Activity
According to the guide to company liquidation in Ireland, why does a solvent company usually decide to close, and why might a business be forced to liquidate? Explain in one to three sentences.

Excerpted passage
+++
As a company director, you wear many hats. When it comes to knowing when to wind the company down, you’re often expected to know what to do.

Liquidation in Ireland usually takes place when a solvent company decides to close due to tax, restructuring, or other financial objectives.

Less commonly than we think, liquidation occurs because the company is insolvent and can no longer pay its debts.

By learning about the process in detail, you’ll be well-equipped to manage either scenario in your organisation.

This guide will cover the liquidation process, legal and financial considerations, prevention, strategies, and more.

Introduction to liquidation 

Here are the basics of liquidation, including what it is and why it happens.

What does liquidation mean?

Liquidation involves closing a business and distributing its assets to claimants. This can occur if the company is financially healthy (solvent) or not (insolvent).

A business may decide to liquidate (or be forced to do so) if it can no longer manage its finances and falls into debt.
+++
Data
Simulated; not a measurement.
{"formula": "La3PdGe3", "space_group": "C2/m", "property": "relaxed structure and formation energy", "method": {"name": "r²SCAN", "program": "dft", "known_error": "On alloys and other crystals with few anions or none in our tests, it missed measured formation enthalpies by 0.05 eV per atom and volumes by 1.5% on average. Its competing phases and elements may have used any of our builds. Put on one zero, their energies agreed within 0.13 meV per atom in nine of ten, but about one magnetic run in fifty ended in another state."}, "notes": ["The hull is built from a list of measured and predicted phases of these elements, in the same method. Most of those were relaxed by a learned potential and then loosely by DFT, which in a few left the potential's cell as it was.", "In our tests the cohesive energies of 22 transition metals missed by 0.4 eV per atom on average, and a compound carries its elements' errors in proportion.", "The states at the Fermi level are averaged over about 0.1 eV.", "A label such as La1 counts that element's sites, in the structure's order.", "The formation energy is relative to double hcp La, fcc Pd (ferromagnetic in r²SCAN, unlike the real metal; the moments lower that metal by about 10 meV per Pd atom) and diamond Ge.", "r²SCAN can give a metal moments that are too large, or that the real one lacks, and can choose the wrong order."], "caution": "Some of these results are doubtful; see the notes after them.", "values": {"formation_energy_eV_per_atom": -0.978, "energy_above_hull_meV_per_atom": 10, "cohesive_energy_eV_per_atom": 4.91, "band_gap_eV": 0.0, "states_at_fermi_level_per_eV_per_atom": 0.31, "unenhanced_sommerfeld_coefficient_mJ_per_K2_per_mol_of_atoms": 0.74, "density_g_per_cm3": 6.93, "volume_Å3_per_atom": 25.36, "magnetic_order": "antiferromagnetic", "kind_of_order_is_decided_in_this_method": false, "net_moment_μB_per_formula_unit": 0.0, "dimensions_of_bonding": 3, "is_polar": false, "nearest_neighbours_Å": {"Ge–Ge": 2.5, "Pd–Ge": 2.58, "La–Ge": 3.08}, "neighbours": {"La1": "7 Ge at 3.20 to 3.40 Å, 4 Pd (3 at 3.28 and 1 at 3.29 Å) and 1 La at 3.90 Å", "La2": "7 Ge at 3.18 to 3.28 Å and 6 La at 3.82 to 3.95 Å", "La3": "6 Ge at 3.08 to 3.27 Å, 2 Pd at 3.10 Å and 4 La (1 at 3.86, 2 at 3.87 and 1 at 3.90 Å)", "Pd": "3 Ge (2 at 2.58 and 1 at 2.65 Å) and 6 La (2 at 3.10, 3 at 3.28 and 1 at 3.29 Å)", "Ge1": "1 Ge at 2.50 Å, 2 Pd at 2.58 Å and 6 La at 3.08 to 3.40 Å", "Ge2": "2 Ge at 2.64 and 2.66 Å (107° apart) and 7 La at 3.17 to 3.28 Å", "Ge3": "1 Ge at 2.64 Å, 1 Pd at 2.65 Å (Ge–Ge–Pd 103°) and 7 La at 3.21 to 3.36 Å"}, "lowest_mixture_of_other_formulas": [{"formula": "La3Pd2Ge3", "space_group": "Cmcm", "share_of_atoms": 0.381, "formation_energy_eV_per_atom": -1.009, "structure_is_from": "Alexandria"}, {"formula": "La4Ge3", "space_group": "I-43d", "share_of_atoms": 0.333, "formation_energy_eV_per_atom": -0.974, "structure_is_by_analogy": true}, {"formula": "La2PdGe3", "space_group": "Fmmm", "share_of_atoms": 0.286, "formation_energy_eV_per_atom": -0.979, "structure_is_from": "Alexandria"}], "energy_above_that_mixture_meV_per_atom": 10}, "structure": {"cell": {"a": 11.266, "b": 4.471, "c": 15.242, "beta": 112.36}, "sites": [["La", "4i", 0.0858, 0, 0.3993], ["La", "4i", 0.1019, 0, 0.9245], ["La", "4i", 0.2624, 0, 0.223], ["Pd", "4i", 0.2197, 0, 0.6313], ["Ge", "4i", 0.3867, 0, 0.4414], ["Ge", "4i", 0.3894, 0, 0.925], ["Ge", "4i", 0.4473, 0, 0.773]], "relaxed_in": "r²SCAN", "before_relaxation": {"source": "a guess, made by putting other elements into a known structure and scaling its cell", "space_group": "C2/m", "cell": {"a": 11.232, "b": 4.514, "c": 14.604, "beta": 109.83}, "sites": [["La", "4i", 0.0287, 0, 0.3787], ["La", "4i", 0.1008, 0, 0.9224], ["La", "4i", 0.2405, 0, 0.2268], ["Pd", "4i", 0.2576, 0, 0.6], ["Ge", "4i", 0.3733, 0, 0.4523], ["Ge", "4i", 0.377, 0, 0.9242], ["Ge", "4i", 0.4691, 0, 0.768]]}}, "notes_on_the_results": {"notes": ["DFT reaches this structure both by itself and after a learned potential has taken the relaxation's first steps. No distortion of lower symmetry was looked for, except any that an order of spins or orbitals brings, so the crystal may be unstable against one.", "The crystal's relaxation moved far from the starting structure.", "Another structure of this formula, one from Alexandria in space group Imm2, lies 33 meV per atom above the crystal.", "The magnetic order is undecided, since the lowest states are too close to rank with confidence."]}, "run_times": {"relaxation_and_ground_state": ["The learned potential PET-MAD, first guess at the structure, which DFT may not use (14 atoms): 12 s on 4 vCPUs (AMD EPYC).", "r²SCAN single point, 2 runs (14 atoms, 36 k-points, spin-polarised): 44 to 48 s each on 4 vCPUs (Intel Xeon).", "r²SCAN single point, 17 runs: from 10 s (14 atoms, 120 k-points, spin-polarised, light settings) to 2.9 min (28 atoms, 192 k-points, spin-polarised) on 16 vCPUs, summing to 17 min.", "r²SCAN relaxation, 2 runs (14 atoms, spin-polarised): 26 s (120 k-points, 5 steps) and 37 s (48 k-points, 8 steps) on 16 vCPUs.", "r²SCAN single point with band energies (28 atoms, 192 k-points, bands at 122 k-points, spin-polarised): 5.2 min on 16 vCPUs (Intel Xeon).", "Together these used 6.2 vCPU-hours."]}}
+++
Reply to the task
A solvent company usually decides to close because of tax, restructuring, or other financial objectives. A business might be forced to liquidate if it can no longer manage its finances and falls into debt.